### Problem details
Using the email thread on qcow2 runtime options, answer these questions in a short phrase or sentence each.
1. On what date and at what time did Max Reitz write the quoted message?
2. What does a raw 'int' require the caller to have too much of?
3. Which users is the masked integer said to be better for?

### Source document
────
On 09/13/2013 04:23 AM, Max Reitz wrote:
> 
>> The more interesting part is that adding an option always needs thought
>> because once it is exposed, it's an API that is set in stone. And I'm
>> also not sure what the best command line and QMP representations of a
>> bitmask like this are.
> I'd personally add it to the runtime options of qcow2. In addition, I
> propose we add a mechanism to generally amend runtime options at runtime
> through QMP (if there isn't one already which I then am unaware of). I
> don't see why we should just allow the kind of overlap checks performed
> to be changed at runtime, but not, for instance, whether lazy refcounts
> should be used (except the latter would be a bit harder to implement, I
> guess).

Indeed - I was asking more to spark conversation, and not to necessarily
state that we need it (again, without benchmark numbers, it's hard to
state whether there's enough timing difference for it to even matter
that someone would WANT a runtime tuning).  IF we implement runtime
tuning, we're stuck supporting it.

> 
> About the representation: The discard behavior is basically a bitfield
> already and gives us therefore one possible representation (which is,
> just using a single boolean per structure, named something like
> "overlap-check.active-l1" etc.). In QMP we could probably also use a
> dict, but then again, this is a decision to be made when generally
> allowing modification of the qcow2 runtime options through QMP (in my
> opinion). And finally, we could obviously just use an integer to
> represent the mask.

Implement it only as a struct of bools.  A raw 'int' requires the caller
to have too much internal knowledge of which bools map to which bit
positions, and furthermore prevents you from ever changing bit positions.

> 
> I think, we should first take care of the command line interface and
> about QMP later (that is, if you agree on generally allowing
> modification of the qcow2 runtime options through QMP). There, we could
> offer both one boolean per mask element and an integer option, probably
> the boolean flags taking precedence.

I'm fine if it is JUST a command-line parameter (all-or-nothing, turned
on when you boot qemu, and not something we can be changing on the fly).
 But if we ever do want live changing via QMP, do NOT expose it as a raw
int, but only as named bools.

> 
> The flags are nice for users who want an "easily" comprehensible
> interface, the masked integer is better for those who prefer a short
> representation.

Short representations that lock us into a particular implementation are bad.
────
### Available data
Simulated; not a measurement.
{"formula": "SrAl2B28", "space_group": "P1", "property": "refractive index and optical absorption", "method": {"name": "r²SCAN by independent particles, moved to HSE06's gap, without excitons, local fields, phonons or spin–orbit coupling", "program": "dft", "known_error": "In our tests on 54 crystals with direct gaps over 1.2 eV, it missed the refractive index measured below the gap by 3% on average, while Abbe numbers were about a quarter too high, and absorption near the edge was often only half the measured."}, "notes": ["The onsets share the error of HSE06's gap. In our tests on 150 semiconductors to which it gave 1 to 4 eV, HSE06 missed the measured gap by 0.3 eV on average, and was up to about 1 eV too narrow in ionic ones.", "Coordinates of k are in the reciprocal axes of the conventional cell."], "values": {"refractive_index_at_long_wavelengths": 2.97, "electronic_permittivity": 8.83, "refractive_index_at_589_nm": 3.17, "refractive_index_at_589_nm_by_polarisation": {"at 43° from c": 3.15, "at 40° from b": 3.15, "at 43° from a": 3.21}, "birefringence_at_long_wavelengths": 0.079, "birefringence_at_589_nm": 0.066, "abbe_number": null, "onset_of_direct_absorption_at_1_per_μm_eV": 1.81, "onset_above_band_gap_eV": 0.38, "onset_of_direct_absorption_at_10_per_μm_eV": 3.34, "direct_absorption_at_589_nm_per_μm": 4.1, "efficiency_of_an_ideal_solar_cell_0.5_μm_thick_by_direct_absorption_percent": 22.2}, "structure": {"cell": {"a": 7.274, "b": 7.278, "c": 10.983, "alpha": 103.58, "beta": 100.69, "gamma": 111.15}, "sites": [["Sr", "1a", 0.0007, 0.0016, 0.0015], ["Sr", "1a", 0.2049, 0.4662, 0.2649], ["Al", "1a", 0.5605, 0.1774, 0.6153], ["Al", "1a", 0.5871, 0.4731, 0.8855], ["Al", "1a", 0.6277, 0.7744, 0.1527], ["Al", "1a", 0.9362, 0.5206, 0.5802], ["B", "1a", 0.004, 0.864, 0.494], ["B", "1a", 0.2003, 0.5985, 0.7734], ["B", "1a", 0.2033, 0.251, 0.4364], ["B", "1a", 0.2047, 0.0905, 0.2745], ["B", "1a", 0.2051, 0.7575, 0.9335], ["B", "1a", 0.2202, 0.3606, 0.7958], ["B", "1a", 0.2214, 0.1106, 0.5482], ["B", "1a", 0.2253, 0.6162, 0.0488], ["B", "1a", 0.2329, 0.371, 0.9647], ["B", "1a", 0.2326, 0.8653, 0.2986], ["B", "1a", 0.2415, 0.8696, 0.465], ["B", "1a", 0.3505, 0.6074, 0.9261], ["B", "1a", 0.3588, 0.11, 0.4241], ["B", "1a", 0.3709, 0.2804, 0.7076], ["B", "1a", 0.373, 0.6788, 0.6789], ["B", "1a", 0.3774, 0.5194, 0.525], ["B", "1a", 0.3812, 0.0209, 0.0238], ["B", "1a", 0.3825, 0.7921, 0.2101], ["B", "1a", 0.3839, 0.1812, 0.1856], ["B", "1a", 0.4043, 0.2853, 0.0506], ["B", "1a", 0.409, 0.7864, 0.5484], ["B", "1a", 0.515, 0.5195, 0.6769], ["B", "1a", 0.5178, 0.0226, 0.1791], ["B", "1a", 0.5616, 0.1891, 0.9662], ["B", "1a", 0.5643, 0.9407, 0.719], ["B", "1a", 0.5681, 0.4436, 0.2204], ["B", "1a", 0.5715, 0.18, 0.807], ["B", "1a", 0.5725, 0.697, 0.4687], ["B", "1a", 0.5858, 0.6902, 0.3126], ["B", "1a", 0.6112, 0.7773, 0.9566], ["B", "1a", 0.6274, 0.7715, 0.7975], ["B", "1a", 0.6297, 0.0234, 0.0473], ["B", "1a", 0.634, 0.286, 0.4588], ["B", "1a", 0.6309, 0.5262, 0.5488], ["B", "1a", 0.6367, 0.2741, 0.2999], ["B", "1a", 0.6789, 0.441, 0.0904], ["B", "1a", 0.6896, 0.9474, 0.5892], ["B", "1a", 0.7935, 0.1777, 0.2169], ["B", "1a", 0.7946, 0.6863, 0.7193], ["B", "1a", 0.8219, 0.6728, 0.0613], ["B", "1a", 0.8163, 0.2829, 0.0811], ["B", "1a", 0.8185, 0.4437, 0.2433], ["B", "1a", 0.8217, 0.9487, 0.7427], ["B", "1a", 0.8276, 0.1883, 0.5559], ["B", "1a", 0.8253, 0.7878, 0.5862], ["B", "1a", 0.8412, 0.3585, 0.8388], ["B", "1a", 0.848, 0.8559, 0.345], ["B", "1a", 0.9657, 0.6011, 0.8037], ["B", "1a", 0.9645, 0.0922, 0.3029], ["B", "1a", 0.9746, 0.6011, 0.9693], ["B", "1a", 0.9752, 0.1016, 0.4708], ["B", "1a", 0.9753, 0.3525, 0.7203], ["B", "1a", 0.9804, 0.8501, 0.2223], ["B", "1a", 0.9944, 0.213, 0.8314], ["B", "1a", 0.9938, 0.3737, 0.9907], ["B", "1a", 0.9991, 0.7096, 0.3344]], "relaxed_in": "r²SCAN", "starting_structure": "a guess, made by putting other elements into another crystal's structure, and relaxing or resizing it with learned potentials"}, "ground_state": {"method": "r²SCAN", "program": "dft", "energy_above_hull_meV_per_atom": 4, "magnetic_order": "none"}, "notes_on_the_results": {"notes": ["Every transition is moved up by 0.41 eV, which makes the least direct gap 1.49 eV, as in HSE06. The band gap in HSE06 is 1.43 eV, and without phonons nothing is absorbed between the two. The calculated cell is nearly 2 copies of a smaller one, whose bands it folds together, so the least direct gap here may be an indirect gap of that smaller cell.", "The transition across r²SCAN's least direct gap, at the zone-boundary point k = (0, 0.5, −0.5) in this cell's folded zone, is weak: its Kane energy 2|p|²/m is 0.04 eV, as a mean over polarisations. The first transition at that point whose mean Kane energy is 1 eV or more lies 2.22 eV higher.", "Direct absorption that is under 1 per μm, but can still matter in a thick piece, begins at the least direct gap of 1.49 eV.", "Some polarisation reaches 1 per μm at 1.73 eV, and at 1.86 eV all of them do, a spread of 0.13 eV. The first polarisation lies at 46° from b and the last at 47° from b, 88° apart.", "Up to 8 eV, the mean ε₂, smoothed by 0.1 eV, has peaks of 1.2 at 2.1 eV and 14 at 7.2 eV.", "Light of 589 nm lies above the direct gap, so the index there is the real part of a complex one, which we haven't tested and which can change fast with the wavelength. The mean index doesn't rise from 656 nm to 486, where it is 3.25 and 3.22, so it has no Abbe number.", "Sunlight (AM1.5G) offers 31.8 mA/cm² above the band gap of 1.43 eV, of which a film 500 nm thick on a mirror, with no reflection at its front, absorbs 21.5 by direct transitions. With only the radiative loss of a perfect absorber with that gap, a film's efficiency would be 22.2%.", "The remaining notes are on the crystal's structure and ground state.", "At its size, the gap in r²SCAN is typically 20 to 40% too narrow, by our tests, and can be under half the real one."]}, "run_times": {"this_property": ["HSE06 single point with band energies (62 atoms, 36 k-points, bands at 6 k-points): 2.0 min on 32 vCPUs (Intel Xeon).", "r²SCAN single point with independent-particle optics (62 atoms, 48 k-points, 244 bands, k·p interpolation between the k-points): 2.3 min on 16 vCPUs (Intel Xeon).", "r²SCAN single point with independent-particle optics (62 atoms, 48 k-points, 1 k-point for the optics, 82 empty bands): 73 s on 16 vCPUs (Intel Xeon).", "Together these used 2.0 vCPU-hours."]}}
────
### Task result
1. 09/13/2013 at 04:23 AM.
2. Internal knowledge of which bools map to which bit positions.
3. Those who prefer a short representation.